Sadly, it’s not uncommon for these fiduciaries to take advantage of seniors’ vulnerability, but even for those with the best intentions, managing someone else’s money can be tricky.
The Consumer Financial Protection Bureau recently released guides for the millions of Americans acting as fiduciaries. According to the CFPB, about 22 million Americans 60 years and older have named fiduciaries in a power of attorney, and millions more senior citizens, as well as younger adults with disabilities, have court-appointed guardians and other financial caregivers.

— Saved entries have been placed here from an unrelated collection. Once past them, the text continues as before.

LDA run on CaMgTe4 in P21/c, no. 14 (remark: doubtful: it includes the strain energy of another functional's geometry) finished: formation energy = -0.76 eV/atom
PET-OMat-S (machine-learned potential) run on Al6Ni2PtRh3 in P4mm, no. 99 finished: shear modulus (Hill average) = 69.86 GPa, Young's modulus (Hill average) = 185.2 GPa, elastic constant C11 = 244.3 GPa, elastic constant C12 = 128.8 GPa, elastic constant C13 = 157.3 GPa, elastic constant C33 = 214.1 GPa
PBEsol run on Pb2SbNbO6 in Amm2 finished: density = 7.769 g/cm³, mean distance to the nearest neighbour = 2.065 Å, lattice constant a = 8.073 Å, lattice constant b = 6.181 Å, lattice constant c = 6.212 Å, mean distance from the Nb site to its 4 nearest neighbours = 1.887 Å
PBE run on tetragonal ClLaO in P4/nmm, no. 129, +3% (100) biaxial strain (remark: doubtful) finished: hole mass (harmonic mean over directions) = 1.083 m_e
PBEsol run on zinc-blende CdTe finished: volume = 34.4 Å³/atom [experiment: volume 34.01 Å³/atom (diffraction)]
optB88-vdW run on HfZrSi2O8 in I-4m2, +3% biaxial strain in the (001) plane finished: calculated band gap = 4.38 eV
PBE run on ScInN2 in P3m1 finished: lowest optical phonon at the zone centre (negative if imaginary) = 120.5 cm⁻¹, mean electronic relative permittivity = 6.951, long-wavelength refractive index (mean over directions) = 2.636
PET-OMat-S (machine-learned potential) run on rock-salt TiN in Fm-3m finished: volume = 9.6 Å³/atom [experiment: volume 9.51 Å³/atom (diffraction)]
LDA run on AgAuCuSn in P3m1, no. 156 finished: calculated band gap = 0.00 eV
rVV10 run on CrMo3O12 in Pm, no. 6 finished: formation energy = -1.98 eV/atom
PBEsol run on Ba2InO6Os in Fm-3m, no. 225 (remark: not the ground state) finished: formation energy = -2.02 eV/atom
PBEsol run on L12 Al3Lu (remark: without LO-TO splitting) finished: highest zone-center phonon = 287 cm-1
Computed values

According to r²SCAN+U, Sr4LaMn5O13 (P2/m) has a field gradient Vzz (La) of 7.46 ×10²¹ V/m², a field gradient's asymmetry (La) of 0.70, a quadrupole coupling size (La) of 37.2 MHz and a highest NQR line (La) of 7.55 MHz.

According to r2SCAN, CaRu2Sn2B (P4/mmm) has a volume of 18.4 Å³/atom.

At the r²SCAN+U level, Ba2V2F11 (P32) shows a formation energy of -3.52 eV/atom.

At the r2SCAN level, TcO2F (Imma) shows a permittivity at 633 nm (ε1) of -3.9 and a permittivity at 633 nm (ε2) of 3.1.

According to r2SCAN, BaLa2NbN4 (Cmcm) has a width of hyperbolic range of 0.00 eV and a mean interband ε2 from 800 to 2500 nm of 6.6.

At the r2SCAN level, Ca5Al9 (R-3m) shows a mean Bader basin volume (Ca) of 15.3 Å³ and a mean Bader basin volume (Al) of 26.5 Å³.

According to HSE06, C19H10BrCl3O (P-1) has a calculated least direct gap of 3.13 eV and a calculated band gap with spin-orbit coupling of 2.99 eV.

According to r2SCAN, Pd8Ge2Sb (C2/m) has a nearest neighbours (Pd–Ge) of 2.45 Å and a nearest neighbours (Pd–Sb) of 2.66 Å.

According to r2SCAN, Y7Ni5In6Ge3 (P-6) has a shear modulus of 47.8 GPa, a Young's modulus of 121 GPa, a Poisson ratio of 0.27, a density of 6.98 g/cm³, a hydrostatic bulk modulus of 87.8 GPa and a universal anisotropy index of 0.46.

At the r2SCAN level, MgAg3Zn2 (Cmmm) shows a nearest neighbours (Ag–Zn) of 2.70 Å and a nearest neighbours (Mg–Ag) of 2.77 Å.

At the r²SCAN+rVV10 level, CaBi2Sb (P4/mmm) shows a mean Bader basin volume (Ca) of 15.1 Å³, a mean Bader basin volume (Bi) of 33.3 Å³ and a mean Bader basin volume (Sb) of 35.3 Å³.

At the r²SCAN shifted to the HSE06 gap level, Cs2Rb3NpO6 (C2/m) shows a refractive index at long wavelengths of 1.81, an electronic permittivity of 3.26, a refractive index at 589 nm of 1.85, a birefringence at long wavelengths of 0.008, a birefringence at 589 nm of 0.009 and a Abbe number of 25.

According to r²SCAN+rVV10, CsHoHgTe3 (Cmcm) has a distance to the next valence band of 0.11 eV.

At the r2SCAN level, LaMgPd5P2 (P4/mmm) shows an interband ε2 (3 eV) of 10 and an interband ε2 (5 eV) of 6.2.

According to r2SCAN, Ba2Sr6PdPt (Fm-3m) has a formation energy of -0.35 eV/atom.

At the r²SCAN+U level, KPb2UCl8 (P2/m) shows a site moments (U) of 2.72 μB.

At the r²SCAN+rVV10 level, KPbBiBr6 (P-31c) shows a mean Bader charge (K) of 0.86 e, a mean Bader charge (Pb) of 1.21 e, a mean Bader charge (Bi) of 1.54 e and a mean Bader charge (Br) of -0.60 e.

According to r2SCAN, TiNb14Ir (Cmmm) has a volume of 17.6 Å³/atom.

At the r²SCAN+U level, Sr2MnCrO6 (Fm-3m) shows a mean Bader charge (Sr) of 1.62 e, a mean Bader charge (Mn) of 2.02 e, a mean Bader charge (Cr) of 2.05 e and a mean Bader charge (O) of -1.22 e.

At the r²SCAN+U+rVV10 level, Rb2MnGeCl6 (Fm-3m) shows a distance to the next valence band of its spin of 0.50 eV.

At the r²SCAN+rVV10 level, Pt2SbTe (R3m) shows a resistivity times mean free path along worst axis of 19.4 ×10⁻¹⁶ Ω m².

At the r²SCAN+rVV10 level, Cs2RbK3H6 (C2/m) shows a calculated band gap of 2.96 eV.

According to r2SCAN, MnFeB3 (Cmcm) has a calculated band gap of 0.00 eV.

According to r2SCAN, Ca3Mg4Si4 (Immm) has a colour CIELAB (L*) of 78, a colour CIELAB (a*) of -2, a colour CIELAB (b*) of -5 and a colour CIELAB (C*) of 6.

Calculated properties

Ga4SnO7 (space group Pc) | MACE-MPA-0+D3(BJ) (machine-learned potential) (remark: without LO-TO splitting) | top zone-centre optical mode 713 cm⁻¹
BiCdSeS (space group R3m) | PET-OMat-S (machine-learned potential) (remark: without LO-TO splitting) | top zone-centre optical mode 169 cm⁻¹
Ge5C3 (space group P-43m) | r²SCAN (remark: without LO-TO splitting) | top zone-centre optical mode 616 cm⁻¹
Mn6Te5S (space group R32) | SevenNet-0 (machine-learned potential) (remark: not the ground state; without LO-TO splitting) | top zone-centre optical mode 175 cm⁻¹
C2H2N6O4 (space group P21/c), at 3 GPa | rVV10 (remark: without LO-TO splitting) | top zone-centre optical mode 3120 cm⁻¹
Pt5Co (space group C2/m) | EAM (force field) (remark: without LO-TO splitting) | top zone-centre optical mode 215 cm⁻¹
InBP2 (space group P-4m2) | MACE-MPA-0 (machine-learned potential) (remark: without LO-TO splitting) | top zone-centre optical mode 460 cm⁻¹
Li5HF4 (space group R-3m) | LDA (remark: without LO-TO splitting) | top zone-centre optical mode 1107 cm⁻¹
TiAuTl2 (space group P4/mmm) | MACE-MPA-0 (machine-learned potential) (remark: without LO-TO splitting) | top zone-centre optical mode 154 cm⁻¹
Cd2Pb3Te5 (space group R-3m) | PET-OMat-S (machine-learned potential) (remark: without LO-TO splitting) | top zone-centre optical mode 118 cm⁻¹
Ga2Cr5C3 (space group R-3m) | MACE-MPA-0 (machine-learned potential) (remark: without LO-TO splitting) | top zone-centre optical mode 611 cm⁻¹
RuFeCe2Si2 (space group P-4m2) | MACE-MPA-0 (machine-learned potential) (remark: without LO-TO splitting) | top zone-centre optical mode 352 cm⁻¹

First-principles data

Formula  Space group  Case  Theory  Result
ScNiZn4  P-6m2, #187  lattice parameters set to YNiZn4 values  DFT (r2SCAN)  mean nearest-neighbour (NN) spacing 2.598 Å; average Sc-site bond length (18 nearest neighbors) 3.186 Å
NbOsAs  F-43m, #216  -  hybrid DFT (HSE06)  CBM effective mass 0.29 m₀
Calculated properties

According to DFT-PBEsol, Hf2TiVO8 (C222) has a magnetic moment of 0.08 μB/atom. At the DFT (LDA) level, CoCu3 (110) (P4/mmm) (film 3.5 angstroms in thickness) shows a magnetic moment of 0.47 μB/atom.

Enough people struggle to manage their own money, so adding the finances of someone else — who may be at a different point in life or have different priorities — can make the responsibility especially difficult. This is further complicated by the fact that fiduciaries often have no training for this role.
Being a Responsible Financial Caregiver
The CFPB guidelines focus on four pillars of financial caregiving, many of which apply to individual personal finance: Act in the person’s best interest, manage money properly and carefully, keep the person’s money and property separate from your own, and maintain good records. The CFPB, along with other agencies, also recently issued guidance to financial service providers on how to spot and prevent financial abuse among the elderly. Such abuse can result from a fiduciary failing to uphold any of the four responsibilities outlined in the CFPB guides.
Not only is it crucial for caregivers to keep the finances separate, they need to watch out for scams.
In addition to regularly monitoring their own credit by pulling annual credit reports and using free credit scoring tools like the Credit.com Credit Report Card, fiduciaries need to maintain the same vigilance for the people whose finances they’re managing. This comes with an extra step: making sure the cognitively impaired consumer doesn’t fall victim to a thief when you’re not looking.
Things like phone scams can hit the elderly hard, but a fiduciary can’t intercept every phone call or revoke a senior’s phone privileges, so one of the most important things a caregiver can do is talk to the person about the risks of identity theft, in addition to keeping a close eye on their financial statements, credit scores and credit reports.